Pore environment modulation of metal-organic frameworks enables efficient adsorptive separation of Xe/Kr

Abstract

Efficient adsorptive separation of xenon/krypton (Xe/Kr) mixtures is industrially significant, but design of adsorbents coalescing high adsorption capacity and selectivity remain an unmet challenge. Herein, we introduce the fine tailoring of pore environments in isomorphic metal–organic framework variants by changing aromatic ring number of ligands. As increase of aromatic rings, stronger Xe-host is elicited relying upon the optimized pore aperture and favourable channel microenvironment.
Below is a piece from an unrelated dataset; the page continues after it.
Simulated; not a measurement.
{"formula": "RbGaSiO4", "space_group": "P31c", "property": "relaxed structure and formation energy", "method": {"name": "r²SCAN", "program": "dft", "known_error": "On oxides and halides in our tests, it missed measured formation enthalpies by 0.07 eV per atom and volumes by 1% on average. Its competing phases and elements may have used any of our builds. Put on one zero, their energies agreed within 0.13 meV per atom in nine of ten, but about one magnetic run in fifty ended in another state."}, "notes": ["A learned potential took the relaxation's first steps, and DFT finished it. No distortion of lower symmetry was looked for, except any that an order of spins or orbitals brings, so the crystal may be unstable against one.", "The hull is built from a list of measured and predicted phases of these elements, in the same method. Most of those were relaxed by a learned potential and then loosely by DFT, which in a few left the potential's cell as it was.", "A label such as O1 counts that element's sites, in the structure's order.", "The formation energy is relative to bcc Rb, α-Ga, diamond Si and O₂ molecules.", "The gap in r²SCAN is typically 20 to 30% too narrow, by our tests."], "structure": {"cell": {"a": 5.278, "c": 8.971}, "sites": [["Rb", "2a", 0, 0, 0], ["Ga", "2b", "1/3", "2/3", 0.1924], ["Si", "2b", "1/3", "2/3", 0.8086], ["O", "2b", "1/3", "2/3", 0.989], ["O", "6c", 0.0243, 0.3953, 0.7503]], "relaxed_in": "r²SCAN", "before_relaxation": {"source": "a calculated one, made by putting other elements into a structure from the Materials Project or the Crystallography Open Database and relaxing it with the learned potential PET-OMat", "space_group": "P31c", "cell": {"a": 5.362, "c": 9.046}, "sites": [["Rb", "2a", 0, 0, 0], ["Ga", "2b", "1/3", "2/3", 0.1926], ["Si", "2b", "1/3", "2/3", 0.808], ["O", "2b", "1/3", "2/3", 0.9884], ["O", "6c", 0.0248, 0.3979, 0.7497]]}}, "values": {"formation_energy_eV_per_atom": -2.552, "energy_above_hull_meV_per_atom": 6, "cohesive_energy_eV_per_atom": 5.35, "band_gap_eV": 4.71, "gap_is_direct": true, "least_direct_gap_eV": 4.71, "density_g_per_cm3": 3.79, "volume_Å3_per_atom": 15.46, "magnetic_order": "none", "dimensions_of_bonding": 3, "is_polar": true, "nearest_neighbours_Å": {"Si–O": 1.62, "Ga–O": 1.82, "Rb–O": 3.02}, "neighbours": {"Rb": "9 O (6 at 3.02 and 3 at 3.05 Å)", "Ga": "4 O (3 at 1.82 and 1 at 1.83 Å) [GaO₄ tetrahedron]", "Si": "4 O (1 at 1.62 and 3 at 1.63 Å) [SiO₄ tetrahedron]", "O1": "1 Si at 1.62 Å, 1 Ga at 1.83 Å (Si–O–Ga 180°) and 3 Rb at 3.05 Å", "O2": "1 Si at 1.63 Å, 1 Ga at 1.82 Å (Si–O–Ga 138°) and 2 Rb at 3.02 Å"}, "shortest_distances_of_other_pairs_Å": {"Ga–Si": 3.22, "Rb–Si": 3.5, "Rb–Ga": 3.5}, "lowest_mixture_of_other_formulas": [{"formula": "Rb2Ga2Si3O10", "space_group": "C2", "share_of_atoms": 0.809, "formation_energy_eV_per_atom": -2.653, "structure_is_by_analogy": true}, {"formula": "RbGaO2", "space_group": "Pbca", "share_of_atoms": 0.191, "formation_energy_eV_per_atom": -2.013, "structure_is_by_analogy": true}], "energy_above_that_mixture_meV_per_atom": -21}, "notes_on_the_results": {"notes": ["Through its 4 O, Ga shares corners with 4 Si. Through its 4 O, Si shares corners with 4 Ga. That count leaves out Rb.", "The crystal lies 6 meV per atom above another structure of this formula, one built by analogy with a form of RbAlSiO₄, in space group Pna2_1. That structure has a formation energy of −2.558 eV per atom and 15.7 Å³ per atom, and is listed with 28 atoms in its primitive cell. On its own mesh of k-points, that structure's gap is 4.7 eV in r²SCAN.", "No moments survive from a start with parallel spins.", "The band gap is direct, at Γ."]}, "run_times": {"relaxation_and_ground_state": ["The learned potential PET-MAD, first guess at the structure, which DFT may not use (14 atoms): 16 s on 4 vCPUs (AMD EPYC).", "r²SCAN single point, 2 runs (14 atoms): 11 s (48 k-points, spin-polarised) and 20 s (245 k-points) on 4 vCPUs (Intel Xeon).", "r²SCAN relaxation (14 atoms, 48 k-points, 6 steps): 17 s on 4 vCPUs (Intel Xeon).", "r²SCAN single point with band energies, 2 runs (14 atoms, 48 k-points): 11 s (bands at 3 k-points) and 26 s (bands at 51 k-points) on 4 vCPUs (Intel Xeon).", "Together these used 6.7 vCPU-minutes."]}}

As a result, Ni(NDC)(TED)0.5 displays an ultra-high Xe uptake of 5.56 mmol g−1 and considerable Xe/Kr selectivity of 12.9, affording a new benchmark adsorbent for Xe/Kr adsorptive separation. Further pore downsizing leads to a higher selectivity (24.7) but a decreased Xe uptake (3.25 mmol g−1) on Ni(ADC)(TED)0.5. Computational calculations reveal that abundant C–H groups and suitable pore size are responsible for the efficient Xe separation. Dynamic breakthrough experiments further validate excellent Xe/Kr separation performances on Ni(NDC)(TED)0.5.